**Activity:**
In the excerpted passage on the decision tree programs, what name is used for the result column in the datafile if the -t parameter is not specified?
Excerpted passage Start Marker
The cost of each attribute would be read from the <costs_file>.
This file would be also a csv file, with attribute names in the
first line and costs in the second one.
-m this parameters causes the program to enter in manual mode. In
this mode the user would be asked to select to continue with the
selected value or to use a custom one in each step of the tree
creation process.
In any step of the process the user would be allowed to end the
manual mode, allowing the algorithm to generate the remining tree
automatically.
-r this parameter causes to use information relation value to compute
the best parameter instead of using only the information gain.
Information relation is more appropriate in some cases as it takes
into account not only the information gain for a given attribute,
but also the information needed to chose one value between all the
possible values for the attribute. That is why it can be more
accurate in some situations.
-u when provided with this parameter instead of ending when the tree
is generated the program will allow to use the created tree like
when use_decision_tree.py is invoked.
This program allow to use the stored XML trees to make decisions. It
adds some extra functionalities to the -u parameter of
create_decision_tree.py
.
The main extra functionality is allowing to test the tree with many data groups automatically. The data must be provided also in csv files. Each line represents an independent group of data, and the result will be append in the same line after all the entries.
-m this option activates the extra functionality an expects <datafile>
csv file as parameter.
-t changes the name of the Result column in the <datafile>. If this
parameter is not specified "Result" will be used instead.
-v it causes the program to print the decision tree in the standard
output.
Excerpted passage End Marker
Record set Start Marker
# Growing a film: the amorphous limit and substrates: Rb3SrCaCdCl9, polymorph F4

The nominal charges in Rb3SrCaCdCl9 are Rb +1, Sr +2, Ca +2, Cd +2 and Cl -1.

Five copies of S1, of 120 atoms each, were melted in the learned potential at 2000 K, which is superheated and no melting point, and held there for 8 ps. Each liquid was relaxed as it stood, and also cooled from 1500 to 400 K at 34.4 K/ps and then relaxed.

To melt it, the crystal was expanded and heated in steps. The slowest element's mean square displacement in each step, as the median of the five, and then in each held liquid over its second half:
```
1200 K  0.49 Å²
1600 K  1.66 Å²
2000 K  8.43 Å²
in the liquids: 11.4 8.8 7.7 12.7 10.8 Å²
```

Energies in meV/atom at 0 K. Strongest Bragg peak (S1 has 0.73; above 0.5 not counted as a glass). Share of the nominal anions bonded to another one.
```
melt  quench   E - E(S1)  V/V(S1)  Bragg peak  paired anions
   1  at once      +65.5     1.03        0.12           0.00
   2  at once      +83.4     1.06        0.14           0.00
   3  at once      +77.0     1.08        0.21           0.00
   4  at once      +80.4     1.06        0.14           0.00
   5  at once      +75.4     1.09        0.13           0.00
   1  cooled       +65.2     1.08        0.13           0.00
   2  cooled       +73.9     1.10        0.13           0.00
   3  cooled       +64.6     1.09        0.12           0.00
   4  cooled       +60.2     1.05        0.19           0.00
   5  cooled       +60.6     1.06        0.15           0.00
at once: 5 glasses, lowest +65.5, mean +76.3, standard deviation 6.8
cooled: 5 glasses, lowest +60.2, mean +64.9, standard deviation 5.5
```

The samples are small and were cooled in picoseconds, so a real amorphous film would lie lower, and the limit is an upper bound. The standard deviation is between melts, and leaves out the error of the potential. Only lattices were compared, with nothing calculated of the interface or of reactions at it. Matches in large cells often arise by chance.

The pair distribution of all atoms in S1 and in the cooled glasses, broadened by 0.05 Å.

Each close polymorph's matches follow. Planes are indexed in the conventional cell on the first line, and a positive strain stretches the film.

```
F4: C2, a b c 10.440 21.927 16.512, angles 90.0 108.4 90.0, from DFT, at this ordering's positions with shared sites taken as one
substrate  face        film plane  cells, film:substrate  area (Å²)  film's strains (%)
LaAlO3     (0 1 -1 2)  (0 0 1)                       1:4      114.4  +2.34 -2.38
substrates that match: 1 of 29
```

```
F1: P-1, a b c 10.582 12.939 14.976, angles 72.5 88.4 66.6, from DFT, at this ordering's positions with shared sites taken as one
substrates that match: 0 of 29
```

```
F3: C2/c, a b c 38.931 7.561 12.847, angles 90.0 108.7 90.0, from DFT, at this ordering's positions with shared sites taken as one
substrate  face        film plane  cells, film:substrate  area (Å²)  film's strains (%)
BaF2       (1 1 1)     (1 0 0)                       1:6       98.8  +1.81 -0.12
Cu         (1 1 1)     (1 0 0)                      1:18       98.8  +1.84 -0.10
Pt         (1 1 1)     (1 0 0)                      1:14       93.6  -0.91 -2.79
substrates that match: 3 of 29
```

```
S1112: P1, a b c 10.579 10.651 17.565, angles 72.5 72.6 89.8, from DFT
substrate  face        film plane  cells, film:substrate  area (Å²)  film's strains (%)
MgO        (0 0 1)     (0 0 1)                      1:13      113.9  +0.95 +0.16
LaAlO3     (0 1 -1 2)  (0 0 1)                       1:4      114.4  +1.06 +0.42
CaF2       (0 0 1)     (0 0 1)                       1:8      117.2  +2.38 +1.58
Si         (0 0 1)     (0 0 1)                       1:8      118.1  +2.79 +1.99
GaP        (0 0 1)     (0 0 1)                       1:8      118.3  +2.88 +2.08
substrates that match: 5 of 29
```

```
S1117: P1, a b c 10.554 10.649 17.577, angles 72.4 72.9 89.7, from DFT
substrate  face        film plane  cells, film:substrate  area (Å²)  film's strains (%)
MgO        (0 0 1)     (0 0 1)                      1:13      113.9  +1.20 +0.17
LaAlO3     (0 1 -1 2)  (0 0 1)                       1:4      114.4  +1.31 +0.43
CaF2       (0 0 1)     (0 0 1)                       1:8      117.2  +2.63 +1.59
substrates that match: 3 of 29
```

```
S1114: P1, a b c 10.537 10.604 17.662, angles 72.6 72.9 89.9, from DFT
substrate  face        film plane  cells, film:substrate  area (Å²)  film's strains (%)
KBr        (0 0 1)     (0 0 1)                       1:5      106.8  -1.90 -2.54
CdTe       (0 0 1)     (0 0 1)                       1:5      106.4  -2.10 -2.74
Au         (1 1 1)     (0 0 1)                      1:15      109.3  +0.78 -2.90
MgO        (0 0 1)     (0 0 1)                      1:13      113.9  +1.31 +0.65
LaAlO3     (0 1 -1 2)  (0 0 1)                       1:4      114.4  +1.42 +0.92
CaF2       (0 0 1)     (0 0 1)                       1:8      117.2  +2.75 +2.08
substrates that match: 6 of 29
```

```
S1094: P1, a b c 10.536 10.591 17.658, angles 72.6 72.7 89.9, from DFT
substrate  face        film plane  cells, film:substrate  area (Å²)  film's strains (%)
KBr        (0 0 1)     (0 0 1)                       1:5      106.8  -1.88 -2.42
CdTe       (0 0 1)     (0 0 1)                       1:5      106.4  -2.09 -2.62
Au         (1 1 1)     (0 0 1)                      1:15      109.3  +0.84 -2.82
MgF2       (0 0 1)     (0 0 1)                       1:5      105.6  -2.46 -3.00
MgO        (0 0 1)     (0 0 1)                      1:13      113.9  +1.33 +0.77
LaAlO3     (0 1 -1 2)  (0 0 1)                       1:4      114.4  +1.43 +1.03
substrates that match: 7 of 29, the first 6 shown
```

```
S1102: P1, a b c 10.499 10.697 17.489, angles 72.3 73.6 90.0, from DFT
substrate  face        film plane  cells, film:substrate  area (Å²)  film's strains (%)
MgO        (0 0 1)     (0 0 1)                      1:13      113.9  +1.67 -0.21
LaAlO3     (0 1 -1 2)  (0 0 1)                       1:4      114.4  +1.77 +0.05
substrates that match: 2 of 29
```

```
F2: P-1, a b c 7.059 13.208 18.931, angles 92.1 96.9 100.4, from DFT, at this ordering's positions with shared sites taken as one
substrate  face        film plane  cells, film:substrate  area (Å²)  film's strains (%)
KTaO3      (1 1 0)     (0 0 1)                       1:4       89.7  +0.11 -2.31
Ge         (1 1 0)     (0 0 1)                       1:4       90.4  +0.51 -1.91
GaAs       (1 1 0)     (0 0 1)                       1:4       90.3  +0.43 -1.99
substrates that match: 3 of 29
```

```
S891: P1, a b c 9.775 12.194 15.876, angles 100.4 96.8 111.0, from DFT
substrate  face        film plane  cells, film:substrate  area (Å²)  film's strains (%)
MgO        (1 1 0)     (0 0 1)                       1:9      111.5  +0.60 -0.37
Pt         (1 1 1)     (0 0 1)                      1:17      113.6  +2.81 -0.71
substrates that match: 2 of 29
```

Those substrates' conventional cells, in Å, as relaxed in r²SCAN+rVV10:
```
LaAlO3   R-3c      5.351 5.351 13.075
BaF2     Fm-3m     6.166 6.166 6.166
Cu       Fm-3m     3.561 3.561 3.561
Pt       Fm-3m     3.929 3.929 3.929
MgO      Fm-3m     4.187 4.187 4.187
CaF2     Fm-3m     5.413 5.413 5.413
Si       Fd-3m     5.434 5.434 5.434
GaP      F-43m     5.439 5.439 5.439
KBr      Fm-3m     6.537 6.537 6.537
CdTe     F-43m     6.523 6.523 6.523
Au       Fm-3m     4.103 4.103 4.103
MgF2     P4_2/mnm  4.595 4.595 3.030
KTaO3    Pm-3m     3.982 3.982 3.982
Ge       Fd-3m     5.654 5.654 5.654
GaAs     F-43m     5.649 5.649 5.649
```

# Thermal conductivity of the lattice: Ba5VSe4N2, polymorph S4

The nominal charges in Ba5VSe4N2 are Ba +2, V +4, Se -2 and N -3.

Thermal conductivity of the lattice of polymorph S4, from three-phonon and isotope scattering in the learned potential (phono3py, relaxation times, with the terms between branches)
| T (K) | Mean over directions (W/(m K)) | Share from coherence between branches |
| --- | --- | --- |
| 100 | 4.90 | 4% |
| 200 | 2.58 | 12% |
| 300 | 1.85 | 18% |
| 600 | 1.12 | 32% |
| 900 | 0.863 | 41% |

At 300 K, in W/(m K)
| Mean | Error bar | Along a | Along b | Along c | Mean with 30 nm grains |
| --- | --- | --- | --- | --- | --- |
| 1.9 | ±0.5 | 2.14 | 2.10 | 1.31 | 1.26 |

Sources of the error bar of S4, added in quadrature
| Source | Arithmetic | Change (W/(m K)) |
| --- | --- | --- |
| Mesh, carried on to an endless one | (1.853 − 1.546)/(∛(150/32) − 1) | 0.456 |
| Range of the constants | 1.640 − 1.546 | 0.094 |

Diffusivity κ/C and effusivity √(κC) of S4, from the mean conductivity and the harmonic heat capacity
| T (K) | κ (W/(m K)) | C (MJ/(m³ K)) | Diffusivity (mm²/s) | Effusivity (W √s/(m² K)) |
| --- | --- | --- | --- | --- |
| 100 | 4.90 | 0.988 | 4.96 | 2200 |
| 300 | 1.85 | 1.32 | 1.41 | 1560 |
| 600 | 1.12 | 1.39 | 0.805 | 1250 |

The modes of S4 at 300 K, with medians weighted by the heat carried as particles
| Median frequency (THz) | Speed (km/s) | Lifetime (ps) | Mean free path (nm) |
| --- | --- | --- | --- |
| 1.3 | 1.63 | 8.5 | 13 |

Anharmonicity of S4
| T (K) | Width ÷ frequency, capped at 100%, mean by heat capacity | Heat capacity in overdamped modes | Anharmonic share of the rms force |
| --- | --- | --- | --- |
| 100 | 0.5% | 0.0% | 22% |
| 300 | 1.8% | 0.0% | 27% |
| 600 | 3.7% | 0.0% | 36% |

Limits and warnings
The bar is the mean's alone, and covers the mesh and the range of the third-order constants, but those constants weren't tested against DFT for S4. It doesn't cover the harmonic supercell's size, four-phonon scattering, the shift of frequencies with temperature or defects, which may matter more.
Along the cell's longest repeat S4 conducts 1.32 W/(m K) at 300 K on the main mesh, and 0.511 on the coarser one. The main mesh is fine along that line and coarse across it, which can overstate the sound waves that run that way. So that value and the anisotropy aren't converged.
In S4 a coarser mesh changes the value at 300 K by −17%, so it isn't converged to better than that.
The potential has no spins, so magnetic order, its heat capacity and its coupling to the lattice are left out.
For N in S4 43% of the rms force isn't harmonic at 600 K, so that element's motion is rough from there.
No separate long-range electric term is added to the phonons, so the splitting of longitudinal from transverse optical modes is missing at Γ and rough near it.
The values are for a perfect crystal, and assume that the phase survives at each temperature.

Wall time and hardware
The test of anharmonicity, the third-order constants and phono3py's three runs, in the learned potential, for S4 (48 atoms in the cell): 1,777 s on one H100 and 20 CPU cores, both shared with up to five other calculations.

# Excerpts of the DFT runs: MgTiH2N

Calculated with VASP (r²SCAN+rVV10).

The nominal charges in MgTiH2N are Mg +2, Ti +3, H -1 and N -3.

VASP, the last line of OSZICAR for every state that had DFT:
polymorph S1, state S1, 60 atoms: 1 F= -.47289861E+03 E0= -.47288521E+03  d E =-.267882E-01
    E0 / atoms = -472.88521 / 60 = -7.88142 eV
polymorph S1, state S2, 20 atoms: 1 F= -.15762481E+03 E0= -.15762051E+03  d E =-.859603E-02
    E0 / atoms = -157.62051 / 20 = -7.88103 eV
polymorph F2, state F2-1, 40 atoms: 1 F= -.31484968E+03 E0= -.31483598E+03  d E =-.273913E-01  mag=     0.0042
    E0 / atoms = -314.83598 / 40 = -7.87090 eV
polymorph S81, state S81, 40 atoms: 1 F= -.31482148E+03 E0= -.31481422E+03  d E =-.145268E-01
    E0 / atoms = -314.81422 / 40 = -7.87036 eV
polymorph S94, state S94, 40 atoms: 1 F= -.31473795E+03 E0= -.31473108E+03  d E =-.137454E-01
    E0 / atoms = -314.73108 / 40 = -7.86828 eV
polymorph S220, state S220, 20 atoms: 1 F= -.15715351E+03 E0= -.15714457E+03  d E =-.178721E-01
    E0 / atoms = -157.14457 / 20 = -7.85723 eV
polymorph S505, state S505, 20 atoms: 1 F= -.15684658E+03 E0= -.15683935E+03  d E =-.144575E-01
    E0 / atoms = -156.83935 / 20 = -7.84197 eV
polymorph S1, state F1-SQS, 30 atoms: 1 F= -.23319093E+03 E0= -.23317498E+03  d E =-.319104E-01  mag=     0.5221
    E0 / atoms = -233.17498 / 30 = -7.77250 eV

VASP's OSZICAR for state S1:
       N       E                     dE             d eps       ncg     rms          rms(c)
DAV:   1    -0.473509011241E+03   -0.47351E+03   -0.10346E+01 20610   0.189E+01    0.509E+00
DAV:   2    -0.473623301254E+03   -0.11429E+00   -0.72525E+00 22020   0.209E+01    0.627E+00
DAV:   3    -0.472909956785E+03    0.71334E+00   -0.47262E+00 21660   0.116E+01    0.152E+00
DAV:   4    -0.472900937034E+03    0.90198E-02   -0.30392E-01 22635   0.324E+00    0.766E-01
DAV:   5    -0.472902833698E+03   -0.18967E-02   -0.53553E-02 22875   0.189E+00    0.588E-01
DAV:   6    -0.472898273782E+03    0.45599E-02   -0.20501E-02 22905   0.117E+00    0.143E-01
DAV:   7    -0.472898609146E+03   -0.33536E-03   -0.40733E-03 22260   0.452E-01    0.997E-02
DAV:   8    -0.472898595940E+03    0.13206E-04   -0.76528E-04 22380   0.287E-01    0.579E-02
DAV:   9    -0.472898613579E+03   -0.17639E-04   -0.22754E-04 20520   0.117E-01    0.215E-02
DAV:  10    -0.472898607808E+03    0.57708E-05   -0.25228E-05 13290   0.598E-02
   1 F= -.47289861E+03 E0= -.47288521E+03  d E =-.267882E-01

VASP's OUTCAR for state S1, positions and forces, with the atoms in the order H H H H H H H H H H H H H H H H H H H H H H H H N N N N N N N N N N N N Mg Mg Mg Mg Mg Mg Mg Mg Mg Mg Mg Mg Ti Ti Ti Ti Ti Ti Ti Ti Ti Ti Ti Ti:
 POSITION                                       TOTAL-FORCE (eV/Angst)
 -----------------------------------------------------------------------------------
      3.70076      0.40996     14.63007        -0.000644      0.002954      0.000522
      5.21031     -0.43654     19.31530         0.000326      0.000540     -0.001150
      3.70116     -1.42837     15.75085         0.000020      0.002065      0.000351
      3.70108      0.33120     17.39587        -0.000139     -0.000591      0.000182
      5.20994     -0.40996      3.39995        -0.000644     -0.002954      0.000522
      3.70026      0.43578      8.08486        -0.000673      0.000059      0.000825
      5.21034      1.42837      4.52073         0.000020     -0.002065      0.000351
      5.21026     -0.33120      6.16576        -0.000139      0.000591      0.000182
      0.70316      0.44892     14.62876        -0.002218     -0.001673      0.002801
      2.19108     -0.43578     19.31498        -0.000673     -0.000059      0.000825
      0.57652     -1.24677     15.75120         0.003578     -0.001891     -0.000585
      0.77204      0.48849     17.39624         0.000798      0.000433      0.000077
      2.21234     -0.44892      3.39864        -0.002218      0.001673      0.002801
      0.68042      0.43617      7.96850        -0.000006      0.000078      0.007297
      2.08571      1.24677      4.52108         0.003578      0.001891     -0.000585
      2.28122     -0.48849      6.16613         0.000798     -0.000433      0.000077
      2.16835     -2.16686     14.62967         0.001555     -0.000379      0.002459
     -0.82876     -0.43617     19.19862        -0.000006     -0.000078      0.007297
      2.29518      1.36811     15.75072        -0.002246     -0.001713      0.000782
      2.10050     -2.12708     17.39636        -0.001039      0.000498     -0.000289
      3.67753      2.16686      3.39955         0.001555      0.000379      0.002459
      6.71949      0.43654      8.08518         0.000326     -0.000540     -0.001150
      3.80436     -1.36811      4.52060        -0.002246      0.001713      0.000782
      3.60968      2.12708      6.16625        -0.001039     -0.000498     -0.000289
      0.67304     -1.30379     21.55781         0.002035      0.006728     -0.006327
      5.21043     -0.43447     12.67661        -0.000992      0.000551     -0.015608
      3.70820     -1.31228     10.32748         0.000180      0.002364     -0.003389
      3.70092      0.43646      1.44692        -0.000678      0.000616     -0.021152
      2.19901      1.31228     21.55759         0.000180     -0.002364     -0.003389
      2.19174     -0.43646     12.67704        -0.000678     -0.000616     -0.021152
      5.21006      1.31723     10.32738         0.001291      0.000748     -0.002959
      0.67875      0.43634      1.45002         0.003630      0.001831     -0.013601
      3.70088     -1.31723     21.55750         0.001291     -0.000748     -0.002959
     -0.83043     -0.43634     12.68013         0.003630     -0.001831     -0.013601
      2.18222      1.30379     10.32769         0.002035     -0.006728     -0.006327
      6.71961      0.43447      1.44649        -0.000992     -0.000551     -0.015608
      5.21095     -0.43573     16.48166        -0.000413     -0.000210      0.003029
      3.70080      0.41429     20.28482         0.000485     -0.002378     -0.000840
      3.70039      0.43574      5.25167        -0.000457     -0.000260      0.003451
      5.20998     -0.41429      9.05470         0.000485      0.002378     -0.000840
      2.19121     -0.43574     16.48179        -0.000457      0.000260      0.003451
      0.69960      0.44611     20.28509         0.001520      0.002369     -0.002052
      0.68067      0.43587      5.79098         0.000009     -0.000270     -0.003145
      2.20879     -0.44611      9.05497         0.001520     -0.002369     -0.002052
     -0.82851     -0.43587     17.02109         0.000009      0.000270     -0.003145
      2.17237     -2.16901     20.28101        -0.001798      0.000152     -0.000284
      6.72013      0.43573      5.25154        -0.000413      0.000210      0.003029
      3.68155      2.16901      9.05090        -0.001798     -0.000152     -0.000284
      5.20933     -0.44144      0.27854         0.000565      0.003825      0.003704
      3.70120     -1.31375     13.88892         0.001111      0.014473      0.012765
      3.70015      0.44144     11.50866         0.000565     -0.003825      0.003704
      5.21038      1.31375      2.65880         0.001111     -0.014473      0.012765
      2.18482     -0.43286      0.26477         0.004705     -0.008587      0.000873
      0.67595     -1.30404     13.88911         0.008622     -0.007075      0.012546
      0.67564      0.43286     11.49489         0.004705      0.008587      0.000873
      2.18514      1.30404      2.65899         0.008622      0.007075      0.012546
      8.23416     -0.43325      0.27816        -0.007065      0.000111      0.002594
      2.19487      1.31017     13.88876        -0.012060     -0.005976      0.017123
      6.72498      0.43325     11.50828        -0.007065     -0.000111      0.002594
      3.70405     -1.31017      2.65864        -0.012060      0.005976      0.017123
 -----------------------------------------------------------------------------------
    total drift:                               -0.001331     -0.000000      0.001599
Record set End Marker
**Solution for this task:**
"Result"